* Task details
Locate every line below that contains the word "modulus" and copy it.

* Records for this task
## ZnBeGe2N4 (space group #82)
r2SCAN results
G: 124 GPa
elastic modulus: 308 GPa

## Ba4Lu3HO7I2 (space group #4)
r2SCAN results
formation energy from the elements: -3.0 eV/atom

## NaLiCuPO4 (space group P62)
HSE06 results
volume: 13 A^3/atom

## La2SnO2 (space group #139)
r²SCAN+rVV10 results
G: 34 GPa
elastic modulus: 85 GPa

## SnMo2O8 (space group #164)
r2SCAN results
magnetic moment per atom: 0.0 μB per atom

## NaScTe2 (space group R-3m)
HSE06 results
calculated Eg^dir: 2.15 eV
bandgap calculated with spin–orbit coupling (SOC): 1.09 eV
observed: band gap = 1.2 eV (powder, optical absorption)

## Mg2ZnBN3 (space group #194)
r2SCAN results
formation energy from the elements: -0.9 eV/atom

## Cu11Sb3 (space group #38)
r2SCAN results
magnetic moment per atom: 0.0 μB per atom

## Ru2Ta3O10 (space group #136), Va_O^{×}
r2SCAN results
total magnetic moment change ΔM upon vacancy formation: 0.00 Bohr magnetons

## Cu2ZnSiSeS3 (space group #8)
r²SCAN, without spin-orbit coupling, over all directions results
me*: 0.23 mₑ

## SrCa2O2(O2) (space group #129)
r2SCAN results
bulk modulus B0: 97 GPa

## Ta2NbW4Re2(110) surface (space group #139)
r2SCAN results
workfunction: 4.8 eV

* Solution below
elastic modulus: 308 GPa
elastic modulus: 85 GPa
bulk modulus B0: 97 GPa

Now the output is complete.